*Document text*
%%
PMI-ACP on Agile Contracting?

For all of the projects that have been delivered using Agile methods, contracting seems to be still a work in progress. There are lots of good ideas and suggestions, but no solid answers.

I’ve gone through the study guide materials for the PMI-ACP certification to see what PMI has to say about contracting in Agile projects. There is the same stuff about Sutherland’s “Money for Nothing and your Change for Free” and a few other options. It’s clear that the PMI didn’t take contracting in Agile projects on as a serious problem. This means that they missed another opportunity to help large organizations and people working with large organizations (the kind of people who are going to care about the PMI-ACP certification) to understand how to work with Agile methods in real-life situations.

Friday, August 17, 2012

Does the PMI-ACP set the bar high enough on Risk Management?

I’m trying to understand the PMI’s new certification for Agile Certified Practitioners, and what value the PMI brings to managing software development projects using Agile methods. So I bought RMC’s PMI-ACP Exam Prep Guide which is written by Mike Griffiths, a guy who understands a lot about project management and Agile methods, and who has been heavily involved in the PMI-ACP program.
%%
List each different all-caps abbreviation in the text about Agile certification above, in order of first use. Count a hyphenated form as one item of its own.

*Records supplied*
%%
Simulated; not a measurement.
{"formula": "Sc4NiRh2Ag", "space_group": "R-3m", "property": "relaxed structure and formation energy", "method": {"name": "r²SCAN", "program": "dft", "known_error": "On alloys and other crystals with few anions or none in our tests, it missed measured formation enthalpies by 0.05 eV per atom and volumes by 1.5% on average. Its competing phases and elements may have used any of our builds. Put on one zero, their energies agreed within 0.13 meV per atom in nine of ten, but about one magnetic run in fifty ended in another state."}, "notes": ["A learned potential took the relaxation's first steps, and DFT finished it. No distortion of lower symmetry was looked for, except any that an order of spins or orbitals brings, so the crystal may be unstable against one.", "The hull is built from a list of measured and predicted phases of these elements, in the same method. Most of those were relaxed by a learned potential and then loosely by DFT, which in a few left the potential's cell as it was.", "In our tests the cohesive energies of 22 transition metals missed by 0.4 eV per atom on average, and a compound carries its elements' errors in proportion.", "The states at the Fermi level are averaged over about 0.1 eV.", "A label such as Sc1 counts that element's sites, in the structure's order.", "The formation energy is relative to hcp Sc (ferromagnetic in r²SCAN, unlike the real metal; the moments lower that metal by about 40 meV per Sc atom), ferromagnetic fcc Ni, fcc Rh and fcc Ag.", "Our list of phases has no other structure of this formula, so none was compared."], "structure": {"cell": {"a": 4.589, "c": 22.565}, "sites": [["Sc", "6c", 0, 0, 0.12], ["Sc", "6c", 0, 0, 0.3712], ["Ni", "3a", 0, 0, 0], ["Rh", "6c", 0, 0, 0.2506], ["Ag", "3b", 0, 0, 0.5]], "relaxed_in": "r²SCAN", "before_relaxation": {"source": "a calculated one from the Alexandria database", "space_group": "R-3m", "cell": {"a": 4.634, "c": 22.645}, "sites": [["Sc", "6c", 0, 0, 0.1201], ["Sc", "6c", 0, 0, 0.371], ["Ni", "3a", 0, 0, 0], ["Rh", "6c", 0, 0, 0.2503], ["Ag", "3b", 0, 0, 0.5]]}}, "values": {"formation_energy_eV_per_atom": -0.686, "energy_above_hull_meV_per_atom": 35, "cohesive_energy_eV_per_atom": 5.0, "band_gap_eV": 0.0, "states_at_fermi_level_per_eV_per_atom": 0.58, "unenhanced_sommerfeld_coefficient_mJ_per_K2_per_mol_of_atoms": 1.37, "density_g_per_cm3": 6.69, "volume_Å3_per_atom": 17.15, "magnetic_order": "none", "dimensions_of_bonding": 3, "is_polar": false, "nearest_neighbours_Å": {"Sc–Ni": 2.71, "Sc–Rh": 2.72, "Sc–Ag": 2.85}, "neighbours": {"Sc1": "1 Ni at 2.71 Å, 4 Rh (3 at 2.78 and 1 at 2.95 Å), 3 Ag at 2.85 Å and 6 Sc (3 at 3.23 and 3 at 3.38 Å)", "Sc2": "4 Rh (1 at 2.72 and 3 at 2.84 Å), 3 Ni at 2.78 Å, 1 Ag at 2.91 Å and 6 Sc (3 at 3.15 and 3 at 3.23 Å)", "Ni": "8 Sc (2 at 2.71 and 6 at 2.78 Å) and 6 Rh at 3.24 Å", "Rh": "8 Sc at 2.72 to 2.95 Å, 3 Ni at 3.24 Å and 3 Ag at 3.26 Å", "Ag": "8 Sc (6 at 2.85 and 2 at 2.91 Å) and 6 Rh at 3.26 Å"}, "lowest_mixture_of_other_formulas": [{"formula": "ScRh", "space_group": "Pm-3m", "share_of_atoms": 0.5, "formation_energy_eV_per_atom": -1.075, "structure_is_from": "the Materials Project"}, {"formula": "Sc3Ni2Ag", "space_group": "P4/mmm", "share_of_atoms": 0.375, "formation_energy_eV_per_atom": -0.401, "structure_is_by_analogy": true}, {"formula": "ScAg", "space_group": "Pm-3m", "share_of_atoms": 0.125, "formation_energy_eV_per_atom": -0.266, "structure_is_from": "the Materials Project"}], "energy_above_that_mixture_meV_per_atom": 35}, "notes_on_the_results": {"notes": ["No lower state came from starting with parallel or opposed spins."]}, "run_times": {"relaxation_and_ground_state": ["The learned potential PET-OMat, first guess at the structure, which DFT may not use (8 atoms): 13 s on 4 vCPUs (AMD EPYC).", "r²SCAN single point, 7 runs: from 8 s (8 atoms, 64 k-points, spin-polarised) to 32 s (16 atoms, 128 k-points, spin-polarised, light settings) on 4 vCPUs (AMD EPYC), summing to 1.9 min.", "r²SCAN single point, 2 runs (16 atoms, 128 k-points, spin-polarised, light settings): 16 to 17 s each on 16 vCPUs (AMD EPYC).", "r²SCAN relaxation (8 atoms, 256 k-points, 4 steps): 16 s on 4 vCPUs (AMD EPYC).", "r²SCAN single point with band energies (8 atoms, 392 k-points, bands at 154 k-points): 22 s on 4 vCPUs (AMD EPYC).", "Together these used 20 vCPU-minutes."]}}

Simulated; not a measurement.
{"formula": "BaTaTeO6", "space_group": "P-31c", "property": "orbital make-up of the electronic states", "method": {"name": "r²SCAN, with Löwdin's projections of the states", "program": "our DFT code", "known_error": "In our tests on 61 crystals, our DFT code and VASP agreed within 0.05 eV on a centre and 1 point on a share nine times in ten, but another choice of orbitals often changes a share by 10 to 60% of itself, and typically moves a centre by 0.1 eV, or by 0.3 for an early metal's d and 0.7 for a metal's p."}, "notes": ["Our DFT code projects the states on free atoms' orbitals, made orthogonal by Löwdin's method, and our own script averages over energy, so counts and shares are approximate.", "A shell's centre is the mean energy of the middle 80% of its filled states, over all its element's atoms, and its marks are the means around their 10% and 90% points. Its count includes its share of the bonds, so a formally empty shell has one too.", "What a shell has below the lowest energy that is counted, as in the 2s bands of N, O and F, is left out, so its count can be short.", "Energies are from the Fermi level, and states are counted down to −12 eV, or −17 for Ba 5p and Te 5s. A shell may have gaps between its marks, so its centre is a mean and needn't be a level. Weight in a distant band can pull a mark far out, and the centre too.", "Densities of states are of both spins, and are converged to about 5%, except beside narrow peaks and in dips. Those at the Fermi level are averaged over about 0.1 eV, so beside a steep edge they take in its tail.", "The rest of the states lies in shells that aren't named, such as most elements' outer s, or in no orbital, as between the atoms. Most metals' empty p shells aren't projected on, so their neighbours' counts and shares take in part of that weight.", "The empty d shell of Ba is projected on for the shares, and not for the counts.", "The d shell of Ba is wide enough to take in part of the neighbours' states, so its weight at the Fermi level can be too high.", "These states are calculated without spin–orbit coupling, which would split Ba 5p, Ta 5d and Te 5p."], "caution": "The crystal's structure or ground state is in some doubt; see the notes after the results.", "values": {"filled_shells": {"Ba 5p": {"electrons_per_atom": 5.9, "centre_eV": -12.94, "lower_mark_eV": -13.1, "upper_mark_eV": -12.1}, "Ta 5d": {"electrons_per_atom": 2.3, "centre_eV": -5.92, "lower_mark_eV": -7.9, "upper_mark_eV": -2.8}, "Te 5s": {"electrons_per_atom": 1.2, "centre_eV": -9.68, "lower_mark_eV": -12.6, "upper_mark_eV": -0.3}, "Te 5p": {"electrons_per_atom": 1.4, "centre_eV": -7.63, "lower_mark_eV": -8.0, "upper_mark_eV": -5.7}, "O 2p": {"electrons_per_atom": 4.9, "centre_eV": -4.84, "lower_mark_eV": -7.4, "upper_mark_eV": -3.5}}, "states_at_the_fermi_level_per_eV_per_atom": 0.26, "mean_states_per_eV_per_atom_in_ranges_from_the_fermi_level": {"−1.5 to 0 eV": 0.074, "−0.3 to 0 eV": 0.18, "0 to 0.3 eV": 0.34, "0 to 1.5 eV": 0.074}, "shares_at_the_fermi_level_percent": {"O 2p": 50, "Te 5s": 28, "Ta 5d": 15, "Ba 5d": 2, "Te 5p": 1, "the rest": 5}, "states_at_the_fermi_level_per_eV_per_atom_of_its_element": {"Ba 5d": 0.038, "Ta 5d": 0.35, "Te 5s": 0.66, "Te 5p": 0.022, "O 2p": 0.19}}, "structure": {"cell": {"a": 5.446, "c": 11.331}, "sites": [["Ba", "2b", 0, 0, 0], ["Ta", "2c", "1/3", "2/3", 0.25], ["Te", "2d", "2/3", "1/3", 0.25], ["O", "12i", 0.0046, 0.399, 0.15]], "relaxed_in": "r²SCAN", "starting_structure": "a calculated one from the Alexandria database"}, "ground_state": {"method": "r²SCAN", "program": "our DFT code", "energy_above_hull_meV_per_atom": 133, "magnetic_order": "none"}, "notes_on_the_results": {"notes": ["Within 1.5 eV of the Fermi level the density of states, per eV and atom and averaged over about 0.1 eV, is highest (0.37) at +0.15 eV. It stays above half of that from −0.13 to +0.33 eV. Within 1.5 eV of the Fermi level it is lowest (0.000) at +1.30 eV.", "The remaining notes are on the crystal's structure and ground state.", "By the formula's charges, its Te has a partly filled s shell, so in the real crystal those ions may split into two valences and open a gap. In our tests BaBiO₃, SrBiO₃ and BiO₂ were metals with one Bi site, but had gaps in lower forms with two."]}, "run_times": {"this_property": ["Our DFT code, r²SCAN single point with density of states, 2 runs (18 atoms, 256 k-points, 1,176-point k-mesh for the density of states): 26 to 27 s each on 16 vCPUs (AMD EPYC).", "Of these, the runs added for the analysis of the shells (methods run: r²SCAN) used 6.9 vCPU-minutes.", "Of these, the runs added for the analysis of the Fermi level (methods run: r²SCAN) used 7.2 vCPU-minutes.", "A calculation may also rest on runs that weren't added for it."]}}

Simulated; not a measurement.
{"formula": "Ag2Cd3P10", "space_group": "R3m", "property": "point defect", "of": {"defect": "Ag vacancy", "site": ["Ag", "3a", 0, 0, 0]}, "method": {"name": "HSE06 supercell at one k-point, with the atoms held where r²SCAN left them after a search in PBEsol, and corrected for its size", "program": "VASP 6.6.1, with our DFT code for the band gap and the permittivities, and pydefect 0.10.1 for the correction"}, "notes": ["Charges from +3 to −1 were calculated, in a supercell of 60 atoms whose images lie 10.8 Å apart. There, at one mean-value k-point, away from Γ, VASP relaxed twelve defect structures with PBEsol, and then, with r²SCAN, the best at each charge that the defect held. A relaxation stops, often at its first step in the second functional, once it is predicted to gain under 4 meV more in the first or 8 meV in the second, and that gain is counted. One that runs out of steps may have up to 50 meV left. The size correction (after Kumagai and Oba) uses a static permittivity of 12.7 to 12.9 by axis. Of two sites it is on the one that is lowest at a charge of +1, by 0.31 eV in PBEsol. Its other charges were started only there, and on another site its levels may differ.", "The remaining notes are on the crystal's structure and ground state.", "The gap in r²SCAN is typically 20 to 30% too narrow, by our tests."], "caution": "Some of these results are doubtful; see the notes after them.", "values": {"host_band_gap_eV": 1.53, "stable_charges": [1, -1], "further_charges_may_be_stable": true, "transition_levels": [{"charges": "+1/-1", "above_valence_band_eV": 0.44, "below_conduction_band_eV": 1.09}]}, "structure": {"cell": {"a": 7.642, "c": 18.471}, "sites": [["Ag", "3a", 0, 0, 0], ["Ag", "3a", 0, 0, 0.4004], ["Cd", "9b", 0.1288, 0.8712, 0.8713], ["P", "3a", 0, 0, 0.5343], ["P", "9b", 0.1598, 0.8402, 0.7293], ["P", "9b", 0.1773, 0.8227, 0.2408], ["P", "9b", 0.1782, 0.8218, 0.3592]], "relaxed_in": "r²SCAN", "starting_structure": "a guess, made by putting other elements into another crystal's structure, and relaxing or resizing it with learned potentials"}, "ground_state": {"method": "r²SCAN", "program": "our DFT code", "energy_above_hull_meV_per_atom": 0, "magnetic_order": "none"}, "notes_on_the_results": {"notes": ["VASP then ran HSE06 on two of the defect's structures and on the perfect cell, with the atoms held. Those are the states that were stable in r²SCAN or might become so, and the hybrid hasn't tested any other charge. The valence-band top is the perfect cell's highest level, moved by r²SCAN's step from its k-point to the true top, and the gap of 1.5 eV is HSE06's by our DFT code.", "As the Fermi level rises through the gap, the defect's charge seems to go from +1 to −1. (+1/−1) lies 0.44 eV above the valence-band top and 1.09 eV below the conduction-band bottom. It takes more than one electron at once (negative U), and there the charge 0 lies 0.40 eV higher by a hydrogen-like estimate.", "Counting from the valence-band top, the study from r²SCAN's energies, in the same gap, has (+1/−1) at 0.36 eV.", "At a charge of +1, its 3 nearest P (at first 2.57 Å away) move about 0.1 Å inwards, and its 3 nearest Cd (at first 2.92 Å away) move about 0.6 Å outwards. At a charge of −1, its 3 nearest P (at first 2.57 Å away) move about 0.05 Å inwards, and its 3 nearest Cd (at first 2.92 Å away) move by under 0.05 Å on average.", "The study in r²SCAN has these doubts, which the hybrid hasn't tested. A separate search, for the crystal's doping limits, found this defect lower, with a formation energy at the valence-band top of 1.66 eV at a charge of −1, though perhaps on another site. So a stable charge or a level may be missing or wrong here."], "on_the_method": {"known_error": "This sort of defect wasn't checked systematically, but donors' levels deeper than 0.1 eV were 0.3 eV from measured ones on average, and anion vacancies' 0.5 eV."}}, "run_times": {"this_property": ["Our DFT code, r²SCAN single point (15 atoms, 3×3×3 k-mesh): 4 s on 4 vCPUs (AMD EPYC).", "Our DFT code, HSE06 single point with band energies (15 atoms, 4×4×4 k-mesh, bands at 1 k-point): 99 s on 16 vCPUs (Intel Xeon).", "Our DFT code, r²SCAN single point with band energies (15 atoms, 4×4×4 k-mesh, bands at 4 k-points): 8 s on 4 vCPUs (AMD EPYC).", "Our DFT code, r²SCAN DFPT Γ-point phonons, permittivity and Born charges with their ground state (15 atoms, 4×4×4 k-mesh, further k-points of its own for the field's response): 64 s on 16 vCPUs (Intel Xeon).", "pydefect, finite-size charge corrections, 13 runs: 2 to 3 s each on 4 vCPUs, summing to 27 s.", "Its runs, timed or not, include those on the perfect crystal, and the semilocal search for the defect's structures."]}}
%%
*Expected answer*
PMI-ACP, PMI, RMC